One of his son's, Nathan "Nate" Phelps, the pariah of the brood, is the most noted. As a national spokesperson on religious bigotry and child abuse, and an outspoken LGBTQ ally Nate stood for social justice issues that his father decried. Denied visitation rights to see his dying patriarch, Nate released the following statement when Phelps Sr. died that reflected a son's elegy of a father's life consumed with hate:

 

"I will mourn his passing, not for the man he was, but for the man he could have been.” A hopeful sign that perhaps Rev. Phelps campaign of hate ceased when his coffin lid was shut and it might not have been passed on inter-generationally was when his granddaughter, Megan Phelps-Roper, made her public statement of contrition: 

 

"I'm so sorry for the harm he caused. That we all caused."

 

But before many of us could fully grasp the sad news of Angelou's passing—and some even say before her body got cold—Westboro was front and center before the press and news cameras announcing their malevolent intentions. 

 

“The American people are making a mockery of this death because they are treating Angelou like she was their best friend,” Rebecca Phelps-Davis, a church spokeswoman for Westboro, told the press that came from all over the country. “Maya Angelou had a platform that she never used to glorify God. Same-sex marriage will destroy America."

 

Angelou was in solidarity with a small cadre of African American civil rights activists of her era, who personally knew and march with Martin Luther King—and who spoke up for LGBTQ civil rights.

 

“I would ask every man and every woman who’s had the blessing of having children, ‘Would you deny your son or your daughter the ecstasy of finding someone to love?’  Angelou told Times' reporter Jeremy W. Peters.

 

And in 2009 while New York State was still dragging its foot on marriage equality Angelou called three state senators insisting they back the bill. In the Times interview that same year she told Peters,"

 

“To love someone takes a lot of courage. So how much more is one challenged when the love is of the same sex and the laws say, ‘I forbid you from loving this person’?"

 

In our circus news cycle of "info-tainment" and grabs for 15 minutes of fame it is neither surprising nor incredulous who and why individuals and groups with no interest in Angelou would unabashedly latch onto the news trending about Maya in order to elevate their platform.  

 

Case in point, the protest motorcycle group 2 Million Bikers to DC.

 

In their feigned patriotic call to firewall Angelou’s funeral from the Westboro klan desecrating it, 2 Million Bikers to DC (2MBTDC) made a national clarion call to bikers to participate in a ride to create a “Wall for Maya Angelou.”  

 

But get this: the protest act has nothing to do with Angelou. 

 

2MBTDC co-founder Belinda Bee unapologetically told The Examiner, "No we do not agree with her beliefs.

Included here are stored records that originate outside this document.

Calculated properties

| Compound | Space group | Theory | Remark | Formation energy [eV/atom] |
|---|---|---|---|---|
| BaWP3 | C2/m | DFT (PBEsol) | - | -0.40 |
| Sc2S2Se | Immm | PET-OMat-S+D3(BJ) (machine-learned potential) | - | -1.93 |
| MgGa2Se4 | P-42m | SOGGA | - | -0.70 |
| La2GaCu3O6 | C2/m | r2SCAN meta-GGA | - | -2.11 |
| Na2Li2TiO4 | C2/m | DFT-LDA | - | -2.59 |
| Cu2ZnCl4 | P-42m | DFT-LDA | - | -0.88 |
| Ba2Sr2AsSbBr2 | P2/m | r2SCAN meta-GGA | - | -1.83 |
| Cs2PbSe2O8 | R-3m | DFT-LDA | doubtful: it includes the strain energy of another functional's geometry | -1.43 |
| Mg2CdZnSe4 | Cm | DFT (PBEsol) | - | -0.90 |
| LaMgZn2 | Amm2 | r2SCAN meta-GGA | - | -0.22 |
| HfVGa | Imma | PET-MAD-S 1.6 (machine-learned potential) | - | -0.35 |
| MgCdS2 | I4_1/amd | MS2 | doubtful: it includes the strain energy of another functional's geometry | -1.04 |
| Sb4Si3GeS4 | I-42m | r2SCAN+rVV10 | - | 0.21 |
| BeCdGe2Bi4 | I-4 | DFT (PBEsol) | - | 0.25 |
| Zn5Se2S2Te | Imm2 | r2SCAN meta-GGA | - | -0.82 |
| Ca3Ag2Ga | Cmmm | WC | - | -0.39 |
| Y2VAu3 | R-3m | HSE06 hybrid DFT | - | -0.56 |
| KPN2 | Fd-3m | GAM | - | -0.37 |
| Sc2SbSe | R-3m | SOGGA | - | -1.31 |
| ZrTaS4 | Cm | r2SCAN meta-GGA | doubtful: it includes the strain energy of another functional's geometry | -1.36 |
| ZrAuIn | F-43m | r2SCAN meta-GGA | - | -0.62 |
| CaMgBi | I4/mmm | HSE06 hybrid DFT | - | -0.69 |
| Zr4As3PTe2Se2 | P1 | HSE06 hybrid DFT | - | -1.14 |
| Ta2NbWRu2 | Cmmm | MACE-MPA-0 (machine-learned potential) | - | -0.28 |
| TiW | Fd-3m | PET-OMAD-S (machine-learned potential) | - | -0.06 |
| Ti2PtAu | Cmmm | DFT (PBEsol) | - | -0.66 |
| In5P4Sb | I-4 | r2SCAN meta-GGA | - | -0.33 |
| KNCO | R3m | r2SCAN meta-GGA | - | -1.11 |
| NbV2Pd3 | P4/mmm | DFT (PBEsol) | - | -0.25 |
| Ta3NbSe8 | R-3m | rVV10 | - | -0.72 |
| Na3Sr2CaAsSb2 | Amm2 | r2SCAN+SOC | - | -1.02 |
| Mg4HgSeTe4 | Imm2 | vdW-DF-cx | - | -0.76 |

We are riding to protect her funeral from WBC. If we allow WBC to protest her funeral what will stop them from protesting one of our funerals?"

 

Westboro has backed-off, at least temporarily, from protesting without the bullying of 2 Million Bikers to DC scare tactics. And the reason is supposedly out of respect. When Westboro protesters got the news that Angelou's "home-going" service will be a private and not public event, Steve Drain, a spokesman for the church, made a public concession statement stating, “If it looks like that’s not going to end up being a private affair … we’ll shift gears.”

 

In Westboro and 2 Million Bikers to DC tawdry efforts to grab the spotlight from Maya Angelou I'm reminded of her famous poem "Still I Rise" which opens with these words: 

 

You may write me down in history

With your bitter, twisted lies,

You may tread me in the very dirt

But still, like dust, I'll rise.

 

Foolish for both Westboro and 2 Million Bikers to DC to think for a moment they could rise in Maya Angelou's light.